1. The European Union should safeguard access to concessional finance for Least Developed Countries (LDCs) and contexts most exposed to fragility as the development co-operation paradigm shifts.
2. While implementing a paradigm shift in partnerships, and in a context of official development assistance (ODA) cuts globally, the European Union should maintain its comparative advantage by:
communicating and applying the 360-degree approach that includes broad support to the enabling environment to ensure that investments place poverty and inequality at the core
continuing predictable support to basic human development and institutional strengthening, including beyond the Global Gateway strategy.
3. The European Union should leverage its complementary set of approaches and tools, such as policy-based loans, budget support and technical assistance, and conflict sensitivity and resilience analysis, to support policy reform in all geographies of its external action, including by continuing to share good practices across all directorates general from the external relations family as well as the European External Action service.

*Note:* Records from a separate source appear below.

DFT results

hexagonal Sc6FeSb2 (P-62m) by r²SCAN, with a core hole => average Sc 2p3/2 core-electron binding energy (CEBE) in the core-hole approach 398.36 eV, ΔE_B of Sc 2p3/2 (max − min over sites) 0.39 eV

Simulation summary

Calculations on LiAgPtF6 (P-31c) with r2SCAN meta-GGA yield a cell volume per atom of 14 Å³/atom.

With r2SCAN+rVV10, we obtain for C4H6AgN3O3S (P-1) a cell volume per atom of 10 Å³/atom. Measurements on it find a volume of 11.33 Å³/atom (296 K, diffraction).

With r2SCAN meta-GGA, we obtain for In3AlF6 (Immm) a cell volume per atom of 18 Å³/atom.

Calculations on K3Ce2DySe6 (C2/m) with r2SCAN+rVV10 yield a cell volume per atom of 30 Å³/atom.

Calculations on Nb5ZnSb2 (I4/mcm) with r2SCAN meta-GGA yield a cell volume per atom of 18 Å³/atom.

With r2SCAN meta-GGA, we obtain for NbRh4In3 (I4/mmm) a cell volume per atom of 16 Å³/atom.

With r2SCAN+rVV10, we obtain for InSe (indium monoselenide) (I4/mcm) a cell volume per atom of 27 Å³/atom.

With r2SCAN+rVV10, we obtain for RbCrP2Se3S4 (C2) a cell volume per atom of 26 Å³/atom.

Calculations on Rb3K(TeO3)2 (P-3m1) with r2SCAN meta-GGA yield a cell volume per atom of 22 Å³/atom.

With r2SCAN+U+rVV10, we obtain for KMoCl6 (Cm) a cell volume per atom of 28 Å³/atom.

Calculations on PaCm4O10 (I4/mmm) with r2SCAN meta-GGA yield a cell volume per atom of 13 Å³/atom.

Calculations on TiNb6Mo3 (P21/m) with r2SCAN meta-GGA yield a cell volume per atom of 17 Å³/atom.

Calculations on C13H14N2O (P-1) with r2SCAN+rVV10 yield a cell volume per atom of 9 Å³/atom.

With r2SCAN+rVV10, we obtain for Rb2HgPaCl6 (R3) a cell volume per atom of 39 Å³/atom.

Calculations on Tl3CeMn2Se6 (C2/m) with r2SCAN+rVV10 yield a cell volume per atom of 26 Å³/atom.

Calculations on ScZrCoGe2 (C2/m) with r2SCAN meta-GGA yield a cell volume per atom of 17 Å³/atom.

With r2SCAN meta-GGA, we obtain for In12GaSn3 (P4/mmm) a cell volume per atom of 26 Å³/atom.

Calculations on Sr8P5Se (I-4) with r2SCAN+rVV10 yield a cell volume per atom of 28 Å³/atom.

Calculations on Ba3In8Bi3 (Immm) with r2SCAN+rVV10 yield a cell volume per atom of 31 Å³/atom.

With r2SCAN+rVV10, we obtain for SrSe3 (P21) a cell volume per atom of 29 Å³/atom.

With r2SCAN+rVV10, we obtain for La4InBiN (Cmcm) a cell volume per atom of 30 Å³/atom.

Calculations on ScMgZr2 (P4/mmm) with r2SCAN meta-GGA yield a cell volume per atom of 23 Å³/atom.

Calculations on V2Ni9Ga (P4/mmm) with r2SCAN meta-GGA yield a cell volume per atom of 11 Å³/atom.

With r2SCAN meta-GGA, we obtain for La2Pd3Sn4Ge (P-4m2) a cell volume per atom of 23 Å³/atom.

Calculations on KCdGeP2 (P-1) with r2SCAN+rVV10 yield a cell volume per atom of 24 Å³/atom.

Calculations on NiAgAl2 (P4/mmm) with r2SCAN meta-GGA yield a cell volume per atom of 14 Å³/atom.

With r2SCAN meta-GGA, we obtain for TaCu2Zn (P4mm) a cell volume per atom of 14 Å³/atom.

With r2SCAN+rVV10, we obtain for Rb2NpI2Br4 (C2/m) a cell volume per atom of 38 Å³/atom.

Calculations on Sc6Ir2Ga (Immm) with r2SCAN meta-GGA yield a cell volume per atom of 21 Å³/atom.

Calculations on LiY3S4 (Pm-3m) with r2SCAN meta-GGA yield a cell volume per atom of 21 Å³/atom.

With r2SCAN meta-GGA, we obtain for Sc6CoCu (I4/mmm) a cell volume per atom of 21 Å³/atom.

With r2SCAN+rVV10, we obtain for Sr3MgO (Pm-3m) a cell volume per atom of 29 Å³/atom.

DFT results

C15 YIr2 (Fd-3m), -1.5% biaxial strain in the (001) plane, other dimensions held / PBE / average DOS within approximately ±0.2 eV of the Fermi level: 0.579 states/eV per atom
CrCTe (Pmn21), biaxial ε_∥ = +2%, (010) plane / LDA / average DOS within approximately ±0.2 eV of the Fermi level: 0.316 states/eV per atom / spin polarisation in the vicinity of the Fermi level: 73.80 % / largest on-site spin moment: 2.579 μB
Ge2InSbTe5 (P3m1), under uniaxial strain of +0.8% in the [1-100] direction / rVV10 / average DOS within approximately ±0.2 eV of the Fermi level: 0.342 states/eV per atom / strain energy E_s: 0.267 meV atom⁻¹ / axial stress under uniaxial loading (tensile positive): 0.353 GPa
TiCrCSi (R3m), under uniaxial strain of -4.5% in the [0001] direction / r2SCAN / average DOS within approximately ±0.2 eV of the Fermi level: 0.697 states/eV per atom / ⟨v_F⟩: 2.415 10⁵ m/s / strain energy E_s: 15.17 meV atom⁻¹ / axial stress under uniaxial loading (tensile positive): -9.166 GPa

{"compound": "monoclinic pentalithium gallate", "space_group": "#10", "system": "at the lattice parameters of Li5InO4", "method": "GW (G0W0 from r2SCAN)", "calculated Eg [eV]": 5.42}
{"compound": "antiperovskite Ni3ZnC", "system": "(001) biaxial strain, ε = +0.8%", "method": "r2SCAN-L", "calculated Eg [eV]": 0.00}
{"compound": "Ga2SiSe", "space_group": "I-42d", "system": "+0.5% biaxial strain in the (100) plane", "method": "TASK", "calculated Eg [eV]": 1.87}
{"compound": "orthorhombic LaSbS2F2", "space_group": "#31", "method": "HSE06+D3(BJ)", "calculated Eg [eV]": 2.65}
{"compound": "tetragonal Ba2AgCuTe2F2", "space_group": "#115", "method": "M06-2X", "calculated Eg [eV]": 5.11}
{"compound": "monoclinic Sr2CaPbTe4", "space_group": "#10", "system": "uniaxially strained by +1% along [001]", "method": "GW (G0W0 from r2SCAN)", "calculated Eg [eV]": 2.98}
{"compound": "tetragonal chromium disilicide", "space_group": "#123", "method": "rVV10", "remark": "not the ground state", "calculated Eg [eV]": 0.00, "lab value": "CrSi2 (C40 hexagonal, P6222): band gap = 0.35 eV (indirect)"}
{"compound": "tetragonal ZrTiPt", "space_group": "#107", "method": "DFT (LDA)", "calculated Eg [eV]": 0.00}
{"compound": "orthorhombic HfNi5", "space_group": "#65", "system": "(100) biaxial strain, ε = +3%", "method": "DFT-HSE06", "calculated Eg [eV]": 0.00}
{"compound": "cubic ScZrGe4", "space_group": "#216", "method": "DFT (LDA)", "calculated Eg [eV]": 0.00}
{"compound": "tetragonal Ag2HgSiS4", "space_group": "#121", "method": "DFT-HSE06", "calculated Eg [eV]": 1.53}
{"compound": "monoclinic zirconium trisulfide", "space_group": "#11", "system": "uniaxially strained by +0.75% along [100]", "method": "rev-vdW-DF2", "calculated Eg [eV]": 1.05, "lab value": "unstrained ZrS3 (ZrSe3 type, P21/m): optical gap = 2.08 eV (single crystal, indirect exciton gap, E perpendicular to b, optical absorption)"}
{"compound": "tetragonal Ag2HgSnSe4", "space_group": "#121", "method": "DFT-HSE06", "calculated Eg [eV]": 0.43}
{"compound": "rhombohedral Ca2IrNi", "space_group": "#160", "method": "HSE06+D3(BJ)", "calculated Eg [eV]": 0.00}
{"compound": "tetragonal ScAl4N5", "space_group": "#119", "system": "uniaxially strained by -2.25% along [100]", "method": "rVV10", "calculated Eg [eV]": 2.57, "lab value": "Sc0.20Al0.80N (wurtzite, P63mc): band gap = 5.4 eV (film, optical absorption)"}
{"compound": "ScSbSe3", "space_group": "P21/m", "system": "+2% uniaxial strain along [100]", "method": "DD-RSH-CAM", "calculated Eg [eV]": 1.21}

{"compound": "S2 Sb1 Te3 Y6", "space_group": "C2/m", "system": "(010) face, d_slab = 18.5 Å", "method": "r2SCAN+rVV10", "work function [eV]": 2.87}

4. While modernising its global presence, the European Union should:
continue to accompany staff most affected by the modernisation process
ensure that staff working in reinforced delegations have a clear mandate and means to work across their geographic portfolios
nurture its country presence with development expertise to leverage the knowledge and network of Delegations and sustain engagement with national and local actors.
5. Recognising its role of facilitating co-ordination and promoting effective development co-operation, the European Union should:
continue incentivising and supporting the monitoring and evaluation of Team Europe Initiatives including their added value
select members for delegated co-operation on the basis of their demonstrated added value – such as country presence and technical expertise – and systematically assess whether direct funding to national and local actors would be more appropriate.
6. As the Global Gateway moves from start-up to scale-up, buy-in from stakeholders could be further strengthened by:
increasing external awareness on the Global Gateway’s objectives, processes and selection criteria
publishing comprehensive information on projects (including stage of implementation, implementing partners, expected outcomes and impact, and investment amounts by source of financing).
7. The EU should build on its strong track record on untying and continue to operate in line with the DAC Recommendation on Untying of ODA as the development co-operation paradigm shifts.
8. Recognising the leading role of the European Union on policy coherence, and as it increasingly relies on the private sector to create development impact in partner countries, the EU should:
continue promoting high environmental and social standards in global value chains, building on its history of leadership on responsible business conduct
ensure that regulations in all policy areas within its competence are designed in ways that further consider their impact on developing countries and provide appropriate support to help partner countries adjust to sustainability expectations.
9. In order to maximise its impact, the European Union should strengthen the guarantee scheme by:
simplifying and accelerating its process to improve its attractiveness
preserving its focus on local private sector development
sharing information on the additionality of its investments
facilitating private finance mobilisation.
10. The European Union should build on its strong track record on supporting peace, resilience, crisis response and principled humanitarian leadership by continuing to emphasise the value of development co-operation to prevent crises and maintain peace through the Humanitarian-Development-Peace Nexus, including in more stable contexts, and apply its toolbox to ensure its investment approach is tailored to fragility.